The latest issue of the Council’s newspaper says that today is The Climate Change Day of Action, and it has some top tips how vegetarians can best reduce their carbon footprint:
But, hey, don’t stop there! Why not stroll along to Orford Road, Walthamstow, stand on the corner with Beulah Road, and admire this massive street light (below) which burns brightly all day long, in defiance of our Labour Council’s insistence that residents and businesses save energy by not wastefully burning lights in the daytime. Then turn your head, look across the road, and see what you can see.
Yes, a whole window devoted to a passionate environmentalist who last April was praised by Energy and climate change minister Ed Miliband but who then ungratefully backed his brother (though she has since been desperately trying to repair the damage).
You’d think Stella Creasy MP would have noticed the lampposts in the village, two of which have now been burning brightly through the daylight hours for well over a year. Like the one further up Orford Road, and the one at the entrance to Church Path. The mystery remains: is it that Dr Creasy just doesn’t notice this profligate waste of electricity, or is that she spends very little time in Walthamstow? The same questions apply to all Labour councillors and party members who pour in and out of Labour’s HQ on Orford Road.
Meanwhile today's Independent reports that
Britons are less environmentally conscious than they were five years ago, with twice as many people now "bored" by talk of climate change as in 2005. Four in 10 take no action at all to reduce their household carbon dioxide emissions.
A new report, by market researchers Mintel, shows that many of Britain's 26 million homes fail to make simple adjustments such as turning down thermostats, switching off lights and switching off appliances rather than leaving them on standby.
Other evidence of waning public interest in consumers' carbon footprint includes a rise in air and car travel. The number of cars on UK roads has risen from just over 26 million in 2005 to more than 31 million in 2009. Air travel has also increased, the number of passengers rising from 227 million in 2005 to 235 million in 2008.

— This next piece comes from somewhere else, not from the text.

{"charges": "0/-1", "above_valence_band_eV": 6.24, "below_conduction_band_eV": 4.3}, {"charges": "-1/-2", "above_valence_band_eV": 6.63, "below_conduction_band_eV": 3.91}], "capture_of_a_carrier": {"charge_before": -1, "captures": "hole", "zero_phonon_line_eV": 6.24, "relaxation_energy_eV": 3.58, "mean_phonon_energy_meV": 60, "huang_rhys_factor": 59.3, "classical_barrier_to_nonradiative_capture_eV": 0.49, "emission_peak_if_radiative_eV": 2.65, "emission_width_at_300_K_eV": 1.21}}}, "DD-RSH-CAM": {"method": {"name": "DD-RSH-CAM supercell at one k-point, with the atoms relaxed from where r²SCAN left them after a search in PBEsol, and corrected for its size, with r²SCAN's changes of energy in a larger supercell of 152 atoms", "program": "Our DFT code, after the semilocal runs in VASP 6.6.1, with our own scripts for the search, the relaxations and the size correction", "known_error": "As it's run here, against 9 measured levels of interstitials (all in Si or Ge), this method was 0.23 eV off on average, or 20% of the gap (54% at worst), and mostly too high, where guessing mid-gap is 26% off. Any that it didn't find in the gap (2) count as at its edge. That missed our pass mark, since it lacked over a fifth of the levels. It gave no value for 1 more. The tests of the method as it's run here weren't blind: the calculation, and our rules for which values count, were refined after results on those cases had been seen, though nothing was fitted to them."}, "values": {"host_band_gap_eV": 15.52, "stable_charges": [2, 1, 0, -1, -2], "transition_levels": [{"charges": "+2/+1", "above_valence_band_eV": 2.19, "below_conduction_band_eV": 13.32}, {"charges": "+1/0", "above_valence_band_eV": 5.25, "below_conduction_band_eV": 10.26}, {"charges": "0/-1", "above_valence_band_eV": 9.53, "below_conduction_band_eV": 5.99}, {"charges": "-1/-2", "above_valence_band_eV": 10.09, "below_conduction_band_eV": 5.43}], "capture_of_a_carrier": {"charge_before": -1, "captures": "hole", "zero_phonon_line_eV": 9.53, "relaxation_energy_eV": 4.28, "mean_phonon_energy_meV": 62, "huang_rhys_factor": 68.6, "classical_barrier_to_nonradiative_capture_eV": 1.61, "emission_peak_if_radiative_eV": 5.25, "emission_width_at_300_K_eV": 1.33}}}}, "agreement": "The functionals r²SCAN, HSE06 and DD-RSH-CAM agree that this defect can turn positive (a donor level) or negative (an acceptor level), but not on its charges: in r²SCAN and HSE06 it is stable at a charge of +1, 0, −1 and −2; in DD-RSH-CAM at +2, +1, 0, −1 and −2. A level counts here however deep it is, and needn't dope the crystal. Of the levels that can be compared, (+1/0) differs most: r²SCAN, HSE06 and DD-RSH-CAM put it 19%, 19% and 34% of the way up their gaps, and differ by 15% of the gap. These results aren't independent: the hybrids start from r²SCAN's structures and spins, or from each other's, and try no other charge, and r²SCAN takes HSE06's band edges.", "formation_energy_from_the_elements_in_mid_gap": {"about": "The guest comes from its element at 0 K, and any atom that it replaces returns to its own, so no compound limits their chemical potentials. The Fermi level is in the middle of HSE06's gap, and each method has its own lowest charge there. The elements have r²SCAN's structures and magnetic orders in each method, but for weak moments and moves worth under 0.05 eV, and any change that r²SCAN found in a larger supercell is added in each. Unless it's noted otherwise, the r²SCAN and rev-vdW-DF2 values are VASP's, shifted by our DFT code's difference from it on single points in r²SCAN. The HSE06 value comes from the same code and supercells as its levels, with no dispersion forces. The rev-vdW-DF2 value comes from single points in VASP on r²SCAN's structures and spins, at each charge within 0.5 eV of the lowest in r²SCAN. HSE06's and rev-vdW-DF2's formation energies haven't been checked against measurements.", "r²SCAN": {"program": "VASP, shifted towards our DFT code", "charge": 0, "energy_eV": 3.03}, "HSE06": {"program": "our DFT code", "charge": 0, "energy_eV": 3.21, "by_charge_with_fermi_level_at_valence_band_top_eV": {"+1": 1.21, "0": 3.21, "−1": 9.44, "−2": 16.07}}, "rev-vdW-DF2": {"program": "VASP, shifted towards our DFT code", "charge": 0, "energy_eV": 2.88}, "agreement": {"on_the_sign": "they agree", "spread_eV": 0.33, "spread_as_percent_of_the_mean_size": 11}}, "explaining_quantities": {"about": "These are for the first supercell, and the charges that came out stable, except those whose energy is only an estimate. Each functional relaxes from the last one's structure, and stops once it's predicted to gain under 8 meV more, so distances may be a few hundredths of an Å off its own minimum, or still the last one's. One k-point can split bonds that should be equal, by as much as 6% for a soft centre in a narrow gap, and so a splitting of that size doesn't show a real distortion. A guest's move off its site may be false too. Of 364 states in cubic crystals that ended on their sites in r²SCAN in two other supercells, one with four k-points, 33 lie over 0.1 Å off in a cell like this one, and three by 0.3 to 0.9 Å. Orbitals are Kohn–Sham ones at the supercell's one k-point, which misses the band edges, and count from that functional's own valence-band top with no correction for the cell's charge, so they aren't transition levels. The nearest atoms needn't all be bonded.", "host_band_edges_on_r²SCAN's_structure_with_the_mean_potentials_aligned": {"r²SCAN": {"valence_band_top_eV": 0.0, "conduction_band_bottom_eV": 9.08}, "HSE06": {"valence_band_top_eV": -1.18, "conduction_band_bottom_eV": 9.34}}, "host_static_permittivity_in_r²SCAN_principal_values": [4.7, 4.7, 5.0], "r²SCAN": {"moments_and_shares": "within VASP's atomic spheres", "by_charge": {"+1": {"nearest_atoms_Å": {"F": [1.34, 2.52], "Al": [2.07, 2.07]}, "largest_move_of_a_host_atom_Å": 1.44, "the_cell's_moment_μB": 1, "moment_on_the_guest_μB": 0.59, "highest_filled_orbital": {"eV": -0.08, "percent_on_the_guest": 0}, "lowest_empty_orbital": {"eV": 0.91, "percent_on_the_guest": 63}}, "0": {"nearest_atoms_Å": {"F": [1.43, 2.55], "Al": [1.87, 1.88]}, "largest_move_of_a_host_atom_Å": 1.46, "the_cell's_moment_μB": 0, "highest_filled_orbital": {"eV": 1.77, "percent_on_the_guest": 60}, "lowest_empty_orbital": {"eV": 6.55, "percent_on_the_guest": 52}}, "-1": {"nearest_atoms_Å": {"Al": [1.73, 1.73], "F": [1.95, 2.47]}, "largest_move_of_a_host_atom_Å": 1.77, "the_cell's_moment_μB": 1, "moment_on_the_guest_μB": 0.47, "highest_filled_orbital": {"eV": 3.67, "percent_on_the_guest": 48}, "lowest_empty_orbital": {"eV": 6.37, "percent_on_the_guest": 49}}, "-2": {"nearest_atoms_Å": {"Al": [1.69, 1.7], "F": [2.61, 2.61]}, "largest_move_of_a_host_atom_Å": 2.82, "the_cell's_moment_μB": 0, "highest_filled_orbital": {"eV": 4.07, "percent_on_the_guest": 89}, "lowest_empty_orbital": {"eV": 9.81, "percent_on_the_guest": 1}}}}, "HSE06": {"moments_and_shares": "Hirshfeld's and Voronoi's, in our DFT code", "by_charge": {"+1": {"nearest_atoms_Å": {"F": [1.29, 2.52], "Al": [2.1, 2.1]}, "largest_move_of_a_host_atom_Å": 1.44, "the_cell's_moment_μB": 1, "moment_on_the_guest_μB": 0.69, "highest_filled_orbital": {"eV": -0.08, "percent_on_the_guest": 0}, "lowest_empty_orbital": {"eV": 3.02, "percent_on_the_guest": 68}}, "0": {"nearest_atoms_Å": {"F": [1.4, 2.55], "Al": [1.88, 1.88]}, "largest_move_of_a_host_atom_Å": 1.44, "the_cell's_moment_μB": 0, "highest_filled_orbital": {"eV": 1.86, "percent_on_the_guest": 62}, "lowest_empty_orbital": {"eV": 9.24, "percent_on_the_guest": 49}}, "-1": {"nearest_atoms_Å": {"Al": [1.73, 1.73], "F": [1.91, 2.49]}, "largest_move_of_a_host_atom_Å": 1.75, "the_cell's_moment_μB": 1, "moment_on_the_guest_μB": 0.5, "highest_filled_orbital": {"eV": 3.69, "percent_on_the_guest": 52}, "lowest_empty_orbital": {"eV": 8.23, "percent_on_the_guest": 48}}, "-2": {"nearest_atoms_Å": {"Al": [1.68, 1.69], "F": [2.59, 2.61]}, "largest_move_of_a_host_atom_Å": 2.82, "the_cell's_moment_μB": 0, "highest_filled_orbital": {"eV": 4.07, "percent_on_the_guest": 84}, "lowest_empty_orbital": {"eV": 11.26, "percent_on_the_guest": 1}}}}, "DD-RSH-CAM": {"moments_and_shares": "Hirshfeld's and Voronoi's, in our DFT code", "by_charge": {"+2": {"nearest_atoms_Å": {"F": [1.2, 2.18, 2.18, 2.36]}, "largest_move_of_a_host_atom_Å": 1.14, "the_cell's_moment_μB": 2, "moment_on_the_guest_μB": 1.49, "highest_filled_orbital": {"eV": -0.17, "percent_on_the_guest": 0}, "lowest_empty_orbital": {"eV": 7.54, "percent_on_the_guest": 73}}, "+1": {"nearest_atoms_Å": {"F": [1.27, 2.46], "Al": [2.11, 2.11]}, "largest_move_of_a_host_atom_Å": 1.58, "the_cell's_moment_μB": 1, "moment_on_the_guest_μB": 0.8, "highest_filled_orbital": {"eV": -0.1, "percent_on_the_guest": 0}, "lowest_empty_orbital": {"eV": 9.16, "percent_on_the_guest": 76}}, "0": {"nearest_atoms_Å": {"F": [1.36, 2.51], "Al": [1.87, 1.87]}, "largest_move_of_a_host_atom_Å": 1.54, "the_cell's_moment_μB": 0, "highest_filled_orbital": {"eV": 2.26, "percent_on_the_guest": 66}, "lowest_empty_orbital": {"eV": 15.93, "percent_on_the_guest": 38}}, "-1": {"nearest_atoms_Å": {"Al": [1.73, 1.73], "F": [1.92, 2.48]}, "largest_move_of_a_host_atom_Å": 1.83, "the_cell's_moment_μB": 1, "moment_on_the_guest_μB": 0.55, "highest_filled_orbital": {"eV": 4.77, "percent_on_the_guest": 36}, "lowest_empty_orbital": {"eV": 14.04, "percent_on_the_guest": 49}}, "-2": {"nearest_atoms_Å": {"Al": [1.66, 1.67], "F": [2.55, 2.56]}, "largest_move_of_a_host_atom_Å": 2.84, "the_cell's_moment_μB": 0, "highest_filled_orbital": {"eV": 4.98, "percent_on_the_guest": 86}, "lowest_empty_orbital": {"eV": 16.27, "percent_on_the_guest": 1}}}}}, "structure": {"host": {"relaxed_in": "r²SCAN", "relaxed_by": "our DFT code", "cell": {"a": 4.884, "c": 12.484}, "sites": [["Al", "6b", 0, 0, 0], ["F", "18e", 0.4135, 0, 0.25]], "starting_structure": "a measured one from the Crystallography Open Database"}, "defect_in_r²SCAN": {"supercell_vectors_Å": [[-4.884, -8.459, 0.0], [-9.768, 0.0, 0.0], [-4.884, -2.82, -8.323]], "the_16_nearest_atoms_from_the_guest_by_charge_Å": {"+1": [["F", -1.34, 0.0, 0.0], ["Al", 0.58, 1.6, 1.19], ["Al", 0.58, -1.6, -1.19], ["F", -0.5, -2.47, -0.05], ["F", -0.5, 2.47, 0.05], ["F", 1.89, -1.73, 0.02], ["F", 1.89, 1.73, -0.01], ["F", -0.84, 1.12, 2.15], ["F", -0.84, -1.12, -2.16], ["F", 1.53, -0.36, -2.04], ["F", 1.53, 0.36, 2.04], ["F", -1.46, 1.39, -2.05], ["F", -1.46, -1.39, 2.05], ["F", -2.97, -1.8, 0.02], ["F", -2.97, 1.8, -0.02], ["Al", -1.94, -2.84, 1.06]], "0": [["F", -1.43, 0.0, -0.01], ["Al", 0.46, -1.46, -1.09], ["Al", 0.46, 1.47, 1.07], ["F", 1.87, -1.73, 0.0], ["F", 1.86, 1.75, -0.02], ["F", -0.58, -2.5, -0.04], ["F", 1.48, 0.37, 2.07], ["F", 1.49, -0.35, -2.08], ["F", -0.59, 2.52, 0.03], ["F", -0.94, 1.12, 2.15], ["F", -0.92, -1.11, -2.18], ["F", -1.55, -1.42, 2.1], ["F", -1.55, 1.44, -2.11], ["F", -3.06, -1.81, 0.03], ["F", -3.06, 1.83, -0.03], ["Al", -1.99, -2.83, 1.04]], "-1": [["Al", 0.22, 1.38, 1.02], ["Al", 0.22, -1.39, -1.02], ["F", -1.95, 0.0, 0.01], ["F", 1.7, 1.8, 0.04], ["F", 1.7, -1.81, -0.04], ["F", 1.27, -0.39, -2.14], ["F", 1.27, 0.39, 2.15], ["F", -0.78, -2.53, -0.01], ["F", -0.79, 2.53, 0.03], ["F", -1.16, -1.13, -2.17], ["F", -1.16, 1.12, 2.17], ["F", -1.78, 1.45, -2.13], ["F", -1.78, -1.46, 2.14], ["F", 0.65, 2.83, 2.07], ["F", 0.65, -2.83, -2.07], ["Al", -2.19, 2.81, -1.03]], "-2": [["Al", 0.92, 1.07, -0.94], ["Al", -1.42, -0.21, 0.91], ["F", 1.51, -0.23, -2.12], ["F", 2.46, 0.89, 0.06], ["F", -1.53, -2.09, 0.49], ["F", -0.42, 1.52, -2.12], ["F", -0.46, -1.13, 2.36], ["F", -1.08, 1.17, 2.14], ["F", 0.55, 2.61, 0.0], ["F", -2.23, 1.6, 0.17], ["F", -2.73, -0.46, -0.37], ["F", -0.42, -1.98, -2.03], ["F", 2.06, -0.57, 2.16], ["F", 3.02, -1.65, 0.04], ["Al", -1.4, -3.07, -0.95], ["Al", 3.43, -0.21, 1.06]]}}}, "notes": {"on all the methods": ["Charges from +2 to −2 were calculated, in a supercell of 64 atoms whose images lie 9.8 Å apart. There, at one mean-value k-point, away from Γ, VASP relaxed 81 defect structures with PBEsol, and then, with r²SCAN, the best at each charge that the defect held. A relaxation stops, often at its first step in the second functional, once it is predicted to gain under 4 meV more in the first or 8 meV in the second, and that gain is counted. One that runs out of steps may have up to 50 meV left. The size correction (after Kumagai and Oba) uses a static permittivity of 4.7 to 5.0 by axis. Of the structures in PBEsol, 60 began from random places, at charges of +2, +1, 0, −1 and −2, and 14 of these came to no usable end. Where PBEsol left other forms near the best there, the lowest few were relaxed in r²SCAN too. That stage found no clearly lower state that is counted.", "At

Experts warn that green fatigue is a major reason why there are more cars on the roads.
But it’s not ‘green fatigue’ that is putting more cars on the roads. It’s the concrete, tangible policies of councils like the London Borough of Waltham Forest, which for many years has been pursuing anti-cycling and anti-walking policies and creating an ever better infrastructure for drivers by seizing road space and even pavements for car parking, while simultaneously smoothing motor vehicle flow by creating one-way streets and gyratories without any interest whatsoever in the impact such car-centric transport planning has on cycling.